Nontraded goods are generally cheaper in poor countries. This is because; labor costs are low in poor countries. This lowers the production cost which, in turn, lowers the prices of goods. In rich countries, the labor costs are high, which results in high costs of production, thus high prices of the non-traded goods. Governments of poor countries may also decide to fix the prices low. Because the prices of the nontraded goods are cheaper, their income would look better when measured by the Purchasing Power Parity method.
Question 1-2
The price of a Big Mac is based on the production cost in the local economy sectors such as labor, agriculture, rent, advertising, transportation, and so on. This means that the relative price of a Big Mac gives a guide to the overall cost of living in that particular region. On the other hand, the exchange rate may not reflect the actual cost of living since it’s based on the commodity basket and the currency may be undervalued or overvalued.
Question 3 – 1
a. Men earn more; however, this is dependent on the nature of work they do, their position (level), and how the physical labor and mental labor are paid. Men would handle both the physical and mental work, thus stand better chances of better pay.
b. With time, the relative wage of men to women is likely to decrease. This is because; the increase in capital would raise the marginal product of mental labor faster.
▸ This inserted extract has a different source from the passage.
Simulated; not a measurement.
{"material": "Os(0001) on Zr-ended SrZrO₃(010) (orthorhombic perovskite structure)", "family": "metal films on oxides and halides", "design": {"metal": "Os(0001)", "substrate": "SrZrO3(010):Zr"}, "interface": "Os(0001) on Zr-ended SrZrO₃(010) (orthorhombic perovskite structure)", "metal_structure": "hcp", "model": "A clean film on a clean face, at 0 K. It is strained to a common cell with at least six of its atoms to a layer, and never to a smaller one or a multiple of that, even where the two lattices match, so it usually meets the face at many different sites. The work of adhesion is the work to part them, or twice the metal's surface energy if that is less. The contact angle follows from it by the Young–Dupré equation.", "method": "r²SCAN+rVV10 with PAW at 450 eV, in the DFT code. The learned potential PET-MAD searched for the face's reconstruction and the film's placing, and DFT relaxed the lowest that it found, with the ceramic's lower half held and the film's outer layers rigid. There is no dipole correction. Each material's crystal and surface energy, and an insulator's band edges, were calculated once beforehand, and aren't among this design's timed runs.", "check_against_measurements": {"summary": "The work of adhesion was compared with published wetting, mostly read at second hand (Harding 1970, Ogino 1973, Li 1992, Gladkikh 2015, and others). Nearly all is of liquid drops, whose works were divided by 0.78, the median ratio of the liquids' measured tensions to the calculated surface energies. On 46 pairs, changes were 0.73 J/m² off, against 0.84 for predicting none, but changes of substrate alone were no better than predicting none, and Fe, Co and Ni on silica came out about 1 J/m² too low. So the least change is supported only for a change of metal. A single contact angle, fitted to all pairs, does better, at 0.60. Pairs that reacted in the laboratory were left out, though some are allowed here, such as Ti on MgO. The angle was not scored, and the height and the barrier are unchecked. Three pairs that were found later, on Y₂O₃ and BaTiO₃, were missed by 0.4 to 0.6 J/m², and leave those figures nearly as they are. Only 16 of the listed crystals were compared, so the rest are unchecked, as are films of Sb, Bi and compounds.", "properties": {"work of adhesion": {"bar": "missed, with an error in a change of 0.73 J/m² where at most 0.45 was allowed, and 73% of signs right where 80% were needed", "least_change_taken_as_resolved": "0.8 J/m²"}}, "failed": {"a work of adhesion's change between two substrates": "an error in a change of 0.68 J/m², against a bar of 0.45 and 0.60 for predicting no change"}}, "warnings": ["This face's ending names its highest atoms, or an ionic crystal's highest cation, which needn't make up its whole outer plane."], "work_of_adhesion_J_per_m2": 1.58, "work_to_part_J_per_m2": 1.58, "work_to_part_before_sides_relax_J_per_m2": 2.4, "work_to_part_by_PET_MAD_J_per_m2": 1.17, "given_back_as_sides_relax_J_per_m2": {"film": 0.2, "ceramic": 0.61}, "contact_angle_degrees": 124, "metal_surface_energy_J_per_m2": 3.64, "ceramic_surface_energy_mean_of_both_faces_J_per_m2": 1.45, "first_layer_above_highest_ceramic_atom_angstrom": 2.15, "first_layer_to_nearest_ceramic_atom": {"Os–Sr": {"least_angstrom": 4.53, "mean_angstrom": 4.83, "film_atoms": 15, "film_atoms_near_the_least": 10, "near_means_within_angstrom": 0.35}, "Os–O": {"least_angstrom": 2.12, "mean_angstrom": 2.72, "film_atoms": 15, "film_atoms_near_the_least": 7, "near_means_within_angstrom": 0.35}, "Os–Zr": {"least_angstrom": 2.75, "mean_angstrom": 3.08, "film_atoms": 15, "film_atoms_near_the_least": 10, "near_means_within_angstrom": 0.35}}, "in_the_top_angstrom_of_a_cell_of_the_bare_face": "4 O and 2 Zr", "area_angstrom2": 100.9, "film_principal_strains": [0.0412, 0.001], "angle_as_laid_between_film_shortest_in_plane_bond_and_face_shortest_repeat_degrees": 15.8, "k_mesh": [3, 2, 1], "electron_barrier_with_HSE06_edges_eV": 2.13, "ceramic_HSE06_gap_on_its_mesh_eV": 5.34, "barrier_range_over_the_middle_atoms_eV": 0.63, "barrier_definition": "The bulk's HSE06 conduction edge, lined up on the electrostatic potential at the slab's middle atoms, less the slab's r²SCAN+rVV10 Fermi level. The range is the span of those atoms' line-ups. That span is between single sites of a thin, relaxed slab, and isn't the mean's error. In 173 test designs the innermost atoms alone moved the mean by at most about 0.25 eV.", "bulk_HSE06_and_r2SCAN_edges_seconds_on_16_CPUs": 61, "crystals": ["SrZrO₃ is indexed in Pnma, with a = 5.824 Å, b = 8.187 Å, c = 5.776 Å, as DFT relaxed it. It started from the Crystallography Open Database's entry 1528398, which PET-MAD relaxed first."], "structure_relaxed_by_PET_MAD": {"cell_angstrom": [[5.776, 5.824, 0.0], [-11.552, 5.824, 0.0], [0.0, 0.0, 26.061]], "elements": ["Sr", "Sr", "Sr", "Sr", "Sr", "Sr", "O", "O", "O", "O", "O", "O", "O", "O", "O", "O", "O", "O", "Zr", "Zr", "Zr", "Zr", "Zr", "Zr", "O", "O", "O", "O", "O", "O", "Sr", "Sr", "Sr", "Sr", "Sr", "Sr", "O", "O", "O", "O", "O", "O", "O", "O", "O", "O", "O", "O", "Zr", "Zr", "Zr", "Zr", "Zr", "Zr", "O", "O", "O", "O", "O", "O", "Os", "Os", "Os", "Os", "Os", "Os", "Os", "Os", "Os", "Os", "Os", "Os", "Os", "Os", "Os", "Os", "Os", "Os", "Os", "Os", "Os", "Os", "Os", "Os", "Os", "Os", "Os", "Os", "Os", "Os", "Os", "Os", "Os", "Os", "Os", "Os", "Os", "Os", "Os", "Os", "Os", "Os", "Os", "Os", "Os", "Os", "Os", "Os", "Os", "Os", "Os", "Os", "Os", "Os", "Os", "Os", "Os", "Os", "Os", "Os"], "positions_angstrom": [[-2.788, 6.077, 5.641], [-8.565, 6.077, 5.641], [2.988, 6.077, 5.641], [-5.876, 8.989, 5.641], [-0.1, 3.165, 5.641], [-5.876, 3.165, 5.641], [-2.477, 8.567, 5.5], [-8.253, 8.567, 5.5], [-2.477, 2.742, 5.5], [-6.187, 5.655, 5.5], [5.365, 5.655, 5.5], [-0.411, 5.655, 5.5], [-4.083, 10.456, 7.201], [1.693, 4.632, 7.201], [-4.083, 4.632, 7.201], [-4.581, 7.544, 7.201], [1.195, 1.72, 7.201], [1.195, 7.544, 7.201], [-2.894, 8.767, 7.485], [2.882, 2.943, 7.485], [-2.894, 2.943, 7.485], [-5.77, 5.855, 7.485], [0.006, 0.031, 7.485], [0.006, 5.855, 7.485], [-1.654, 7.069, 7.846], [-7.43, 7.069, 7.846], [-1.654, 1.245, 7.846], [-7.01, 4.157, 7.846], [-7.01, 9.982, 7.846], [-1.234, 4.157, 7.846], [-8.668, 5.688, 9.538], [2.866, 5.642, 9.616], [-2.804, 5.679, 9.56], [-0.026, 8.609, 9.687], [-5.786, 8.577, 9.598], [-0.078, 2.737, 9.596], [-3.272, 8.737, 9.635], [2.386, 2.952, 9.578], [-3.382, 3.059, 9.584], [-5.232, 5.957, 9.623], [-11.109, 5.915, 9.581], [0.356, 5.96, 9.64], [-7.195, 4.381, 11.06], [-7.124, 10.029, 11.114], [-1.418, 4.32, 11.103], [-1.348, 7.362, 11.763], [-7.335, 7.142, 11.038], [-1.611, 1.356, 10.991], [-5.852, 5.788, 11.592], [-11.688, 5.823, 11.574], [0.021, 5.712, 11.686], [-2.861, 8.856, 11.661], [2.904, 2.81, 11.553], [-2.858, 2.841, 11.61], [-4.433, 7.561, 12.03], [0.983, 1.809, 11.952], [1.534, 7.117, 11.962], [-4.183, 10.561, 11.946], [1.725, 4.45, 11.968], [-4.553, 4.138, 11.954], [-9.314, 9.989, 14.055], [-7.342, 11.824, 14.18], [-9.981, 12.668, 14.07], [-12.749, 13.324, 14.029], [-15.521, 13.98, 14.129], [-18.165, 14.91, 14.184], [-5.3, 13.649, 14.007], [-7.996, 14.515, 14.277], [-10.717, 15.372, 14.083], [-13.441, 16.085, 14.177], [-16.054, 16.691, 14.062], [-11.995, 10.582, 14.255], [-8.812, 17.182, 14.216], [-11.602, 17.998, 14.29], [-14.155, 18.761, 14.186], [-7.708, 10.227, 16.222], [-5.716, 12.143, 16.178], [-8.47, 12.927, 16.274], [-11.159, 13.736, 16.163], [-13.852, 14.468, 16.197], [-16.529, 15.258, 16.223], [-3.839, 14.122, 16.176], [-6.453, 14.811, 16.299], [-9.245, 15.667, 16.264], [-11.903, 16.382, 16.265], [-14.624, 17.195, 16.253], [-10.369, 11.026, 16.23], [-13.079, 11.822, 16.246], [-15.737, 12.528, 16.296], [-12.713, 19.193, 16.297], [-9.226, 9.83, 18.405], [-7.301, 11.772, 18.405], [-9.996, 12.548, 18.405], [-12.692, 13.325, 18.405], [-15.387, 14.102, 18.405], [-18.083, 14.878, 18.405], [-5.375, 13.713, 18.405], [-8.071, 14.49, 18.405], [-10.766, 15.266, 18.405], [-13.462, 16.043, 18.405], [-16.157, 16.82, 18.405], [-11.922, 10.607, 18.405], [-8.841, 17.208, 18.405], [-11.536, 17.984, 18.405], [-14.232, 18.761, 18.405], [-7.686, 10.219, 20.561], [-5.76, 12.16, 20.561], [-8.456, 12.937, 20.561], [-11.151, 13.713, 20.561], [-13.847, 14.49, 20.561], [-16.542, 15.266, 20.561], [-3.835, 14.102, 20.561], [-6.53, 14.878, 20.561], [-9.226, 15.655, 20.561], [-11.921, 16.431, 20.561], [-14.617, 17.208, 20.561], [-10.381, 10.995, 20.561], [-13.077, 11.772, 20.561], [-15.772, 12.548, 20.561], [-12.692, 19.149, 20.561]]}, "structure_relaxed_by_DFT": {"cell_angstrom": [[5.776, 5.824, 0.0], [-11.552, 5.824, 0.0], [0.0, 0.0, 26.061]], "elements": ["Sr", "Sr", "Sr", "Sr", "Sr", "Sr", "O", "O", "O", "O", "O", "O", "O", "O", "O", "O", "O", "O", "Zr", "Zr", "Zr", "Zr", "Zr", "Zr", "O", "O", "O", "O", "O", "O", "Sr", "Sr", "Sr", "Sr", "Sr", "Sr", "O", "O", "O", "O", "O", "O", "O", "O", "O", "O", "O", "O", "Zr", "Zr", "Zr", "Zr", "Zr", "Zr", "O", "O", "O", "O", "O", "O", "Os", "Os", "Os", "Os", "Os", "Os", "Os", "Os", "Os", "Os", "Os", "Os", "Os", "Os", "Os", "Os", "Os", "Os", "Os", "Os", "Os", "Os", "Os", "Os", "Os", "Os", "Os", "Os", "Os", "Os", "Os", "Os", "Os", "Os", "Os", "Os", "Os", "Os", "Os", "Os", "Os", "Os", "Os", "Os", "Os", "Os", "Os", "Os", "Os", "Os", "Os", "Os", "Os", "Os", "Os", "Os", "Os", "Os", "Os", "Os"], "positions_angstrom": [[-2.788, 6.077, 5.641], [-8.565, 6.077, 5.641], [2.988, 6.077, 5.641], [-5.876, 8.989, 5.641], [-0.1, 3.165, 5.641], [-5.876, 3.165, 5.641], [-2.477, 8.567, 5.5], [-8.253, 8.567, 5.5], [-2.477, 2.742, 5.5], [-6.187, 5.655, 5.5], [5.365, 5.655, 5.5], [-0.411, 5.655, 5.5], [-4.083, 10.456, 7.201], [1.693, 4.632, 7.201], [-4.083, 4.632, 7.201], [-4.581, 7.544, 7.201], [1.195, 1.72, 7.201], [1.195, 7.544, 7.201], [-2.894, 8.767, 7.485], [2.882, 2.943, 7.485], [-2.894, 2.943, 7.485], [-5.77, 5.855, 7.485], [0.006, 0.031, 7.485], [0.006, 5.855, 7.485], [-1.654, 7.069, 7.846], [-7.43, 7.069, 7.846], [-1.654, 1.245, 7.846], [-7.01, 4.157, 7.846], [-7.01, 9.982, 7.846], [-1.234, 4.157, 7.846], [-8.664, 5.677, 9.533], [2.868, 5.621, 9.593], [-2.792, 5.671, 9.546], [-0.043, 8.601, 9.686], [-5.771, 8.59, 9.586], [-0.069, 2.729, 9.568], [-3.255, 8.754, 9.631], [2.373, 2.949, 9.567], [-3.417, 3.059, 9.572], [-5.203, 5.95, 9.603], [-11.093, 5.9, 9.576], [0.372, 5.962, 9.627], [-7.182, 4.39, 11.103], [-7.118, 10.014, 11.109], [-1.405, 4.304, 11.055], [-1.334, 7.356, 11.772], [-7.322, 7.145, 10.999], [-1.611, 1.343, 10.936], [-5.826, 5.812, 11.549], [-11.701, 5.83, 11.563], [0.031, 5.689, 11.66], [-2.854, 8.854, 11.654], [2.916, 2.804, 11.533], [-2.839, 2.833, 11.561], [-4.412, 7.554, 11.982], [0.976, 1.817, 11.965], [1.525, 7.121, 11.976], [-4.195, 10.564, 11.953], [1.742, 4.448, 11.944], [-4.539, 4.139, 11.988], [-9.301, 9.97, 14.053], [-7.35, 11.817, 14.152], [-9.974, 12.642, 14.074], [-12.737, 13.302, 14.035], [-15.514, 13.974, 14.125], [-18.144, 14.879, 14.168], [-5.329, 13.676, 14.013], [-7.993, 14.49, 14.242], [-10.724, 15.352, 14.085], [-13.454, 16.085, 14.169], [-16.078, 16.709, 14.076], [-12.008, 10.58, 14.226], [-8.822, 17.17, 14.202], [-11.624, 17.985, 14.276], [-14.151, 18.728, 14.176], [-7.697, 10.221, 16.194], [-5.743, 12.151, 16.169], [-8.462, 12.912, 16.251], [-11.162, 13.725, 16.154], [-13.86, 14.461, 16.187], [-16.538, 15.253, 16.202], [-3.856, 14.111, 16.178], [-6.484, 14.833, 16.268], [-9.243, 15.642, 16.232], [-11.919, 16.384, 16.232], [-14.634, 17.194, 16.233], [-10.379, 11.013, 16.216], [-13.076, 11.8, 16.214], [-15.76, 12.531, 16.268], [-12.72, 19.178, 16.256], [-9.237, 9.83, 18.331], [-7.312, 11.772, 18.331], [-10.007, 12.548, 18.331], [-12.703, 13.325, 18.331], [-15.398, 14.101, 18.331], [-18.094, 14.878, 18.331], [-5.386, 13.713, 18.331], [-8.082, 14.49, 18.331], [-10.778, 15.266, 18.331], [-13.473, 16.043, 18.331], [-16.169, 16.819, 18.331], [-11.933, 10.607, 18.331], [-8.852, 17.208, 18.331], [-11.548, 17.984, 18.331], [-14.243, 18.761, 18.331], [-7.697, 10.218, 20.486], [-5.772, 12.16, 20.486], [-8.467, 12.936, 20.486], [-11.163, 13.713, 20.486], [-13.858, 14.49, 20.486], [-16.554, 15.266, 20.486], [-3.846, 14.101, 20.486], [-6.542, 14.878, 20.486], [-9.237, 15.654, 20.486], [-11.933, 16.431, 20.486], [-14.628, 17.208, 20.486], [-10.392, 10.995, 20.486], [-13.088, 11.772, 20.486], [-15.783, 12.548, 20.486], [-12.703, 19.149, 20.486]]}, "run_times": ["search of a film's placings with PET-MAD (120 atoms): 120 s on 16 vCPUs (AMD EPYC).", "r²SCAN+rVV10 relaxation of a slab, 5 runs (60 to 120 atoms): 72 to 421 s each on 16 vCPUs (AMD EPYC, Intel Xeon).", "r²SCAN+rVV10 levels of a slab (120 atoms): 86 s on 16 vCPUs (AMD EPYC)."]}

Men, with more physical labor power, would not benefit much since the marginal product of physical labor would not rise as faster.
c. Since the relative wage of women is likely to increase, women would prefer to be part of the workforce. This would definitely lower the fertility levels in the population.
Question 3 – 2
a. In order to maximize the benefits, Ram and Rani will have two children. The marginal benefit of each additional child decreases. For the second child, the marginal benefit is $250; but, for the third child, it is $90.
b. The marginal cost becomes $50 if 50% of the costs are passed on. Each couple will now have four children.
Work Cited
Ray, Debraj. Development Economics. Princeton University Press, 1998.